Philadelphia Phillies Have Positive Elements Within Their Early Game
The Philadelphia Phillies haven’t started the 2013 season in fine fashion, but there are a number of positive points that can be made about this team.
After dropping the 2011 National League Division Series, it was fair to wonder what the future might bring. Last spring a variety of injury issues foreshadowed what became a lost season.
A winning era doesn’t end with one down year. So, the 81-81 record that Charlie Manuel’s team produced in 2012 could become a blip on the diamond radar if he can lead his Philly boys of summer into a renewed fall campaign. There have been some encouraging signs in that regard, despite the team’s sub-.500 record through late-April.
The team’s fielding percentage (.986) ranks fifth in the National League and their 1.24 WHIP mark ranks seventh in the NL.
Hitting remains a challenge, as the Phillies’ collective .678 OPS mark reveals. Their twelfth-ranked offense (in that NL category) must improve if a playoff run is to take place.
Chase Utley is moving well in the field. While he’s never been a gold-glover, number 26 continues to handle his position well. The future of the greatest double-play combination in team history (Utley and Jimmy Rollins) isn’t secure beyond this season. But, as of now both men still look good up the middle.
Utley’s team-lead in numerous offensive categories isn’t totally surprising, as his heart has always remained healthy.
Michael Young’s bat has been as advertised and he’s only made one error so far. No one expects him to be Scott Rolen in his prime, or Placido Polanco in his better days.

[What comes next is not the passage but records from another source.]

## monolayer WS2 on IrTe2
ML-r2SCAN+rVV10 results
unrelaxed work of adhesion: 0.3 J m-2

## InAuMg (space group I2_12_12_1)
ML-r2SCAN results
plasma frequency: 6.1 eV

## WTe2S7 (space group P212121)
ML-r2SCAN+D4 results
enthalpy of formation: -0.2 eV atom⁻¹

## CuC3N3H4Cl (space group P-1)
ML-HSE06 results
high-frequency dielectric constant ε_∞: 3.0

## Sc(0001) on MgTiO3(10−14) (ilmenite structure)
ML-r2SCAN+rVV10 with HSE06 band edges results
n-type barrier height: 0.7 eV

## CsS4 (space group P2_1/c)
ML-r2SCAN results
isotope-pure κ_ph at T = 300 K, averaged over directions (BTE, r2SCAN): 0.4 W/mK

## BaLa7In2As3S2 (space group C2)
ML-r2SCAN+D4 results
estimated electronic band gap: 0.0 eV

## ZrBa2O4 (space group I4/mmm), silver at an interstitial site (Ag_i)
an ML model of the study of a defect (r2SCAN, against HSE06's band edges) results
remark: further charges may be stable
defect formation energy (DFE) with E_F at the center of the band gap, under defect-favoring growth conditions: 3.3 eV

## glassy Si0.57Zr0.34Ca0.09O0.88N0.69
ML-r2SCAN results
remark: a learned potential made the glass
static k value: 13

## amorphous SiO2/HfO2 with a mixed-oxide dipole layer (50% C, 50% La)
ML-r2SCAN results
remark: a learned potential made the glass; this method failed a lab check; the HfO2 is largely crystalline
ΔV_th: -0.61 V

## Hf3GeO8 (space group I-42m), oxygen self-interstitial (O_i)
ML-HSE06 results
remark: further charges may be stable
(0/+) charge transition level above the VBM: 0.9 eV

## Pt2Ag2Rb3Br7 (space group C2/m)
ML-r2SCAN+rVV10 results
hole effective mass: 2.8 m_e

## Na2KPO4 (space group I-42m), (0 0 1) face
ML-r2SCAN results
E_surf: 0.6 J m-2

## AlAs0.6875Sb0.3125/Zn0.125Mg0.875S0.125Se0.875 on InP(001)
ML-HSE06+SOC results
remark: this method failed a lab check
conduction band step from the first layer to the second layer: -0.1 eV

## Pt2ZnAlGeSi (space group Pnma)
ML-r2SCAN results
estimated electronic band gap: 0.0 eV

## Pd12Mg9Ca6Sr8 (space group P-3m1)
ML-r2SCAN results
enthalpy of formation: -0.5 eV atom⁻¹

| Formula | Symmetry | Theory | me* [mₑ] |
|---|---|---|---|
| CoSeCl | P-1 | ML-r²SCAN+rVV10 | 1.20 |
| CeHfO4 | Fd-3m | ML-r2SCAN | 17.7 |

Al4Fe2Ge3O15 (Cmc21, no. 36) | ML-r²SCAN shifted to the HSE06 gap | optical constant n at 589 nm 1.85
VMo2Si (Ama2, no. 40) | ML-DFT-r2SCAN | opaque-surface solar absorptance α_sol 37.9 %
sodium metaniobate (Cmc21, no. 36) | ML-r²SCANh, of the electrons alone, at long wavelengths | birefringence 0.133
CdNb2O(P4O13)(P2O7) (C2/m, no. 12), (1 1 0) facet | ML-DFT-r2SCAN | predicted surface bandgap E_g 1.57 eV
ordered MgS0.5Se0.5 (Cm, no. 8) | ML-r²SCAN+rVV10 shifted to the HSE06 gap | direct-transition absorption coefficient α(589 nm) 0.0 per μm
Na2BiF5 (P212121, no. 19) | ML-DFT-r2SCAN | pressure derivative of the band gap -9 meV/GPa
Pt2Ga2Te5 (C2/m, no. 12) | ML-r²SCAN+rVV10 | ratio of bulk modulus to shear modulus 1.91
AgRhO3 (P-1, no. 2) | ML-r²SCAN+U | Poisson coefficient 0.367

Output of a DFT surrogate for known or invented materials (not first-principles results)

interface of AgTa₀.₇₅Nb₀.₂₅O₃ with CaHf₀.₅Ti₀.₅O₃ on SrTiO₃(001)
functional: an ML model of a dielectric-dependent hybrid with spin–orbit coupling
remark: this method failed a lab check
band offset CBM(second layer) − CBM(first layer): 1.1 eV

interface of β-Al₀.₇₅In₀.₂₅GaO₃ with β-(Al₀.₇₅Ga₀.₂₅)₂O₃ on β-LuBiO₃(001)
functional: an ML model of a dielectric-dependent hybrid with spin–orbit coupling
remark: this method failed a lab check
band offset CBM(second layer) − CBM(first layer): 0.7 eV

interface of β-(Al₀.₂₅Ga₀.₇₅)₂O₃ with β-(Al₀.₇₅In₀.₂₅)₂O₃ on β-Al₁.₂₅Ga₀.₇₅O₃(010)
functional: an ML model of a dielectric-dependent hybrid with spin–orbit coupling
remark: this method failed a lab check
band offset CBM(second layer) − CBM(first layer): 0.2 eV

KNbO3/Ba0.5Pb0.5Sn0.25Ti0.75O3 on NaSbO3(001)
functional: an ML model of a dielectric-dependent hybrid with spin–orbit coupling
remark: this method failed a lab check
band offset CBM(second layer) − CBM(first layer): 0.6 eV

interface of SrZr₀.₅Ti₀.₅O₃ with BaSn₀.₅Ti₀.₅O₃ on Ba₀.₅Pb₀.₅Sn₀.₅Ti₀.₅O₃(001)
functional: an ML model of a dielectric-dependent hybrid with spin–orbit coupling
remark: this method failed a lab check
band offset CBM(second layer) − CBM(first layer): 0.2 eV

interface of BaZr₀.₇₅Ti₀.₂₅O₃ with AgNbO₃ on PbTiO₃(001)
functional: an ML model of a dielectric-dependent hybrid with spin–orbit coupling
remark: this method failed a lab check
band offset CBM(second layer) − CBM(first layer): -1.2 eV

SrZrO3/La0.5Bi0.5ScO3 on SrTiO3(001)
functional: an ML model of a dielectric-dependent hybrid with spin–orbit coupling
remark: this method failed a lab check
band offset CBM(second layer) − CBM(first layer): -0.8 eV

interface of LaScO₃ with SrZr₀.₂₅Hf₀.₇₅O₃ on BaSnO₃(001)
functional: an ML model of a dielectric-dependent hybrid with spin–orbit coupling
remark: this method failed a lab check
band offset CBM(second layer) − CBM(first layer): -0.3 eV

The new third baseman’s main purpose is to help balance the middle of the Phillies’ batting order and he’s delivered in that regard.
Other than some fine early efforts by the bench, every other regular (or semi-regular) must improve offensively.
Cliff Lee and Kyle Kendrick have been steady so far. Cole Hamels has started slowly, while Roy Halladay’s game has sharply improved lately. ‘Doc’ has a reduced capacity, but seems to be learning how to pitch with what he’s got left.
Jonathan Papelbon has kept on chugging this year, while Antonio Bastardo looks like the excellent 2011 version of himself.
Mike Adams was effective for the first few weeks of the season, but has developed some health issues. Hopefully his issues are minor matters, because his consistent eighth inning presence is vital.
It would be foolish and historically naive to view April’s won-loss record as less important than any other month’s work. The Phillies haven’t been great to-date, but it’s still reasonable to be realistically hopeful about the 2013 season.